The report makes it clear that the problem of seasonality has been exacerbated in recent years. It goes on to pay a good deal of attention to Mallorca, starting out by looking at all the developments in Magalluf and at the hope that these developments will lengthen the season to nine months of the year rather than seven. There are those who would challenge Calvià mayor's assertion that there are seven months of the season (it is he that the report quotes), but even if there were, how does he envisage extending the season to nine months? Well, he doesn't, other than to say that it's all the fault of the airlines that all this brand spanking new real estate that has required colossal amounts of investment will sit empty during the winter.
The president of the Balearics Hotel Chains Group, Margalida Ramis of Grupotel, is then quoted as saying that there have been greater losses over the 2012/2013 winter because of cuts to air connections. So, there we have it. It's no one else's fault; just the airlines. They say, however, that there isn't a "tourist offer" to make routes worth their while. And we all say, in response to what Calviá's mayor reckons, to what Margalida Ramis states and to the airlines' justification, that we have heard it all over and over and over. For years and years and years.
Though winter business was of a level sufficient enough in the 1990s to justify tour operators retaining tour reps through the winter (for parts of Mallorca), it was this decade that witnessed a tailing-off of what had never, despite what some might say, been huge winter tourism business. The problem of seasonality is almost as old as Mallorca's tourism industry since the boom of the 1960s. It has, as a consultant in the "Hosteltur" report points out, been a problem that has been spoken about for at least 40 years. He, Eulogio Bordas, president of THR (Turismo, Hotelería y Recreación), says that all the talk over all these years has amounted to nothing because of the absence of coherent plans and quantifiable objectives.
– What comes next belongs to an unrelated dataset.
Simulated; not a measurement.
{"formula": "TlYZnS3", "space_group": "Cmcm", "property": "relaxed structure and formation energy", "method": {"name": "r²SCAN", "program": "our DFT code", "known_error": "On compounds other than oxides and halides in our tests, it missed measured formation enthalpies by 0.06 eV per atom and volumes by 1.6% on average. Its competing phases and elements may have used any of our builds. Put on one zero, their energies agreed within 0.13 meV per atom in nine of ten, but about one magnetic run in fifty ended in another state."}, "notes": ["A learned potential took the relaxation's first steps, and DFT finished it. No distortion of lower symmetry was looked for, except any that an order of spins or orbitals brings, so the crystal may be unstable against one.", "The values with spin–orbit coupling rest on a further run, with no atom moved. All the others leave it out. In our tests on six compounds, our DFT code and VASP differed by 0.01 eV per atom on average in the coupling's effect on the formation energy.", "The hull is built from a list of measured and predicted phases of these elements, in the same method. Most of those were relaxed by a learned potential and then loosely by DFT, which in a few left the potential's cell as it was.", "In our tests the cohesive energies of 22 transition metals missed by 0.4 eV per atom on average, and a compound carries its elements' errors in proportion.", "Without spin–orbit coupling, which lowers free atoms of Tl, Pb, Bi and Po, the cohesive energy is too high.", "A label such as S1 counts that element's sites, in the structure's order.", "Our list of phases has no other structure of this formula, so none was compared.", "The gap in r²SCAN is typically 20 to 30% too narrow, by our tests.", "With spin–orbit coupling a gap in r²SCAN is usually too narrow, so it needn't be nearer the real one than the gap without."], "values": {"formation_energy_eV_per_atom": -1.435, "energy_above_hull_meV_per_atom": 47, "cohesive_energy_eV_per_atom": 4.19, "band_gap_eV": 2.75, "gap_is_direct": false, "least_direct_gap_eV": 2.81, "density_g_per_cm3": 5.08, "volume_Å3_per_atom": 24.8, "magnetic_order": "none", "formation_energy_with_spin_orbit_eV_per_atom": -1.406, "band_gap_with_spin_orbit_eV": 2.5, "least_direct_gap_with_spin_orbit_eV": 2.77, "dimensions_of_bonding": 3, "is_polar": false, "nearest_neighbours_Å": {"Zn–S": 2.3, "Y–S": 2.74, "Tl–S": 3.32}, "neighbours": {"Tl": "8 S (2 at 3.32, 4 at 3.34 and 2 at 3.75 Å) and 2 Zn at 3.64 Å [1 more S at 4.45 Å]", "Y": "6 S (4 at 2.74 and 2 at 2.77 Å) [YS₆ octahedron]", "Zn": "4 S (2 at 2.30 and 2 at 2.42 Å) [ZnS₄ tetrahedron, angles 108 to 116°]", "S1": "2 Zn at 2.42 Å (110° apart), 2 Y at 2.77 Å and 2 Tl at 3.32 Å", "S2": "1 Zn at 2.30 Å, 2 Y at 2.74 Å and 3 Tl (2 at 3.34 and 1 at 3.75 Å)"}, "shortest_distances_of_other_pairs_Å": {"Y–Zn": 3.35, "Tl–Tl": 3.97, "Y–Y": 3.97, "Zn–Zn": 3.97}, "lowest_mixture_of_other_formulas": [{"formula": "TlYS2", "space_group": "R-3m", "share_of_atoms": 0.667, "formation_energy_eV_per_atom": -1.732, "structure_is_from": "the Materials Project"}, {"formula": "ZnS", "space_group": "F-43m", "share_of_atoms": 0.333, "formation_energy_eV_per_atom": -0.982, "structure_is_from": "the Materials Project"}], "energy_above_that_mixture_meV_per_atom": 47}, "structure": {"cell": {"a": 3.965, "b": 14.213, "c": 10.562}, "sites": [["Tl", "4c", 0, 0.2535, 0.25], ["Y", "4a", 0, 0, 0], ["Zn", "4c", 0, 0.5385, 0.25], ["S", "4c", 0, 0.9406, 0.25], ["S", "8f", 0, 0.3762, 0.5649]], "relaxed_in": "r²SCAN", "before_relaxation": {"source": "a calculated one from the Open Quantum Materials Database", "space_group": "Cmcm", "cell": {"a": 3.974, "b": 14.23, "c": 10.567}, "sites": [["Tl", "4c", 0, 0.2542, 0.25], ["Y", "4a", 0, 0, 0], ["Zn", "4c", 0, 0.5401, 0.25], ["S", "4c", 0, 0.9399, 0.25], ["S", "8f", 0, 0.3749, 0.5631]]}}, "notes_on_the_results": {"notes": ["Through its 8 S, Tl shares faces with 2 Tl, edges with 4 Tl, 6 Y and 3 Zn, and corners with 4 Y and 4 Zn. Through its 6 S, Y shares edges with 6 Tl, 2 Y and 4 Zn, and corners with 4 Tl and 2 Y (Y–S–Y 145°). Through its 4 S, Zn shares edges with 3 Tl and 4 Y, and corners with 4 Tl and 2 Zn (Zn–S–Zn 110°).", "The formation energy is relative to hcp Tl, hcp Y (ferromagnetic in r²SCAN, unlike the real metal; the moments lower that metal by about 40 meV per Y atom), hcp Zn and orthorhombic S₈.", "No moments survive from a start with parallel spins.", "The band gap is indirect, from the zone-boundary point k = (0, 1, 0) to a point near k = (0.5, 0.5, 0.42). The least direct gap lies at the zone-boundary point k = (0, 1, 0). Here k is in the reciprocal axes of the conventional cell."]}, "run_times": {"relaxation_and_ground_state": ["The learned potential PET-MAD, first guess at the structure, which DFT may not use (12 atoms): 17 s on 4 vCPUs (AMD EPYC).", "Our DFT code, r²SCAN single point, 2 runs (12 atoms): 12 s (24 k-points) and 21 s (48 k-points, spin-polarised) on 4 vCPUs (Intel Xeon).", "Our DFT code, r²SCAN relaxation (12 atoms, 48 k-points, 6 steps): 25 s on 4 vCPUs (Intel Xeon).", "Our DFT code, r²SCAN relaxation (12 atoms, 144 k-points, 2 steps): 5 s on 16 vCPUs (Intel Xeon).", "Our DFT code, r²SCAN single point with band energies (12 atoms, 48 k-points, bands at 67 k-points): 9 s on 16 vCPUs (Intel Xeon).", "Our DFT code, r²SCAN single point with band energies, 3 runs (12 atoms, 48 k-points): from 16 s (bands at 23 k-points) to 20 s (bands at 33 k-points) on 4 vCPUs (Intel Xeon), summing to 52 s.", "Our DFT code, r²SCAN+SOC single point with band energies, 2 runs (12 atoms, 24 k-points): 13 s (bands at 9 k-points) and 18 s (with a search for the band edges over many further k-points) on 16 vCPUs (Intel Xeon).", "Together these used 20 vCPU-minutes."]}}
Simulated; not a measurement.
{"formula": "FrHPO3F", "space_group": "P-1", "property": "relaxed structure and formation energy", "method": {"name": "r²SCAN", "program": "dft", "known_error": "On oxides and halides in our tests, it missed measured formation enthalpies by 0.07 eV per atom and volumes by 1% on average."}, "notes": ["The values with spin–orbit coupling rest on a further run, with no atom moved. All the others leave it out.", "The hull is built from a list of measured and predicted phases of these elements, in the same method. Most of those were relaxed by a learned potential and then loosely by DFT, which in a few left the potential's cell as it was.", "A label such as O1 counts that element's sites, in the structure's order.", "Our list of phases has no other structure of this formula, so none was compared.", "Nearly all the compounds of Fr from which the hull is built are copies of like elements' compounds, so a missing competing phase is likelier than usual.", "Francium has no stable isotope, so this crystal is radioactive.", "The gap in r²SCAN is typically 20 to 30% too narrow, by our tests."], "values": {"formation_energy_eV_per_atom": -2.266, "energy_above_hull_meV_per_atom": 0, "band_gap_eV": 5.7, "gap_is_direct": true, "least_direct_gap_eV": 5.7, "density_g_per_cm3": 4.43, "volume_Å3_per_atom": 17.23, "magnetic_order": "none", "formation_energy_with_spin_orbit_eV_per_atom": -2.266, "band_gap_with_spin_orbit_eV": 5.69, "least_direct_gap_with_spin_orbit_eV": 5.69, "dimensions_of_bonding": 3, "is_polar": false, "nearest_neighbours_Å": {"H–O": 1.02, "P–O": 1.48, "P–F": 1.59, "Fr–O": 3.11}, "neighbours": {"Fr": "9 O at 3.11 to 3.63 Å and 3 F (1 at 3.34, 1 at 3.65 and 1 at 3.77 Å) [1 more F at 4.07 Å]", "H": "1 O at 1.02 Å, facing 1 O at 1.51 Å (O–H···O 174°)", "P": "3 O (1 at 1.48, 1 at 1.50 and 1 at 1.57 Å) and 1 F at 1.59 Å", "O1 and O3": "1 P at 1.48 to 1.50 Å and 3 Fr at 3.11 to 3.63 Å", "O2": "1 H at 1.02 Å, 1 P at 1.57 Å and 3 Fr (1 at 3.36, 1 at 3.44 and 1 at 3.53 Å)", "F": "1 P at 1.59 Å and 3 Fr (1 at 3.34, 1 at 3.65 and 1 at 3.77 Å)"}, "shortest_distances_of_other_pairs_Å": {"Fr–P": 3.9}, "lowest_mixture_of_other_formulas": [{"formula": "FrH2PO4", "space_group": "P2_1/c", "share_of_atoms": 0.571, "formation_energy_eV_per_atom": -1.941, "structure_is_by_analogy": true}, {"formula": "FrPO2F2", "space_group": "Pnma", "share_of_atoms": 0.429, "formation_energy_eV_per_atom": -2.686, "structure_is_by_analogy": true}], "energy_above_that_mixture_meV_per_atom": -5}, "structure": {"cell": {"a": 5.556, "b": 6.003, "c": 7.914, "alpha": 110.44, "beta": 101.52, "gamma": 91.11}, "sites": [["Fr", "2i", 0.0956, 0.3619, 0.2309], ["H", "2i", 0.4634, 0.8152, 0.5334], ["P", "2i", 0.3435, 0.1312, 0.7307], ["O", "2i", 0.1278, 0.1696, 0.8177], ["O", "2i", 0.3608, 0.8565, 0.6322], ["O", "2i", 0.3842, 0.2698, 0.6114], ["F", "2i", 0.4164, 0.7973, 0.1055]], "relaxed_in": "r²SCAN", "before_relaxation": {"source": "a guess, made by putting other elements into another crystal's structure, with its cell estimated from like compounds, by learned potentials and a fit to DFT's volumes", "space_group": "P-1", "cell": {"a": 5.505, "b": 5.981, "c": 7.958, "alpha": 110.1, "beta": 98.79, "gamma": 91.29}, "sites": [["Fr", "2i", 0.103, 0.3577, 0.2312], ["H", "2i", 0.4628, 0.8118, 0.5363], ["P", "2i", 0.3398, 0.1398, 0.7329], ["O", "2i", 0.1205, 0.1846, 0.8267], ["O", "2i", 0.3556, 0.8611, 0.6378], ["O", "2i", 0.3807, 0.2767, 0.6087], ["F", "2i", 0.4191, 0.7887, 0.1113]]}}, "notes_on_the_results": {"notes": ["DFT reaches this structure both by itself and after a learned potential has taken the relaxation's first steps. No distortion of lower symmetry was looked for, except any that an order of spins or orbitals brings, so the crystal may be unstable against one.", "The formation energy is relative to bcc Fr (a calculated form, as the solid has never been made), H₂ molecules, black P (measured enthalpies usually start from red P or else from white P, which lies higher), O₂ molecules and F₂ molecules.", "The relaxed crystal is itself among the listed phases, one built by analogy with a form of CsHPO₃F.", "No moments survive from a start with parallel spins.", "The band gap is direct, at Γ."]}, "run_times": {"relaxation_and_ground_state": ["The learned potential PET-MAD, first guess at the structure, which DFT may not use (14 atoms): 21 s on 4 vCPUs (AMD EPYC).", "r²SCAN single point, 3 runs (14 atoms): from 8 s (180 k-points) to 22 s (48 k-points, spin-polarised) on 16 vCPUs, summing to 40 s.", "r²SCAN single point (14 atoms, 36 k-points): 15 s on 4 vCPUs (Intel Xeon).", "r²SCAN relaxation, 2 runs (14 atoms): 30 s (32 k-points, 8 steps) and 93 s (48 k-points, 13 steps) on 16 vCPUs (Intel Xeon).", "r²SCAN single point with band energies (14 atoms, 48 k-points, bands at 154 k-points): 16 s on 16 vCPUs (Intel Xeon).", "r²SCAN single point with band energies (14 atoms, 48 k-points, bands at 7 k-points): 22 s on 4 vCPUs (Intel Xeon).", "r²SCAN+SOC single point with band energies (14 atoms, 36 k-points, bands at 13 k-points): 39 s on 16 vCPUs (Intel Xeon).", "Together these used 62 vCPU-minutes."]}}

Bordas has a plan, and so he must be all but unique in this regard. The plan would apply to Spain, as opposed to just Mallorca, though it could, were there anyone with the vision to take it on, be applied specifically to Mallorca. What he envisages is the setting of specific goals in terms of increasing the number of winter tourists. Two million is the amount he would start out with. Crucial to doing this, he says, is not all the publicity that gets chucked around (hallelujah) but sales promotion. And this sales promotion would be designed to getting tourists to break with well-established habits. i.e. they would holiday in winter and not in the summer. In order to get them to change their routine, there would have to be all sorts of incentives, including, for example, free entrances (to some attractions).
To implement such a plan, an organisation would need to be established that comprises all the various relevant parties - from hotels, to theme parks, to restaurants, to town halls, to you name it - and absolutely critical would be the obtaining of concessions from the airports authority, AENA. Tax-free landing, for example.
One drawback with this scheme might be that if routines were changed and tourists started coming in winter, wouldn't this leave a hole in summer tourism? Not necessarily. The new markets like Russia that are coming on-stream have to be accommodated in summer. Moving some of the summer market to winter would actually be a benefit.
It is an ambitious plan (and I have only sketched part of it). It might appear impractical, though I don't think so, and at least it is a plan, something that, like Mallorca's absence from the top ten sun spots, has been conspicuous by its absence for at least 40 years.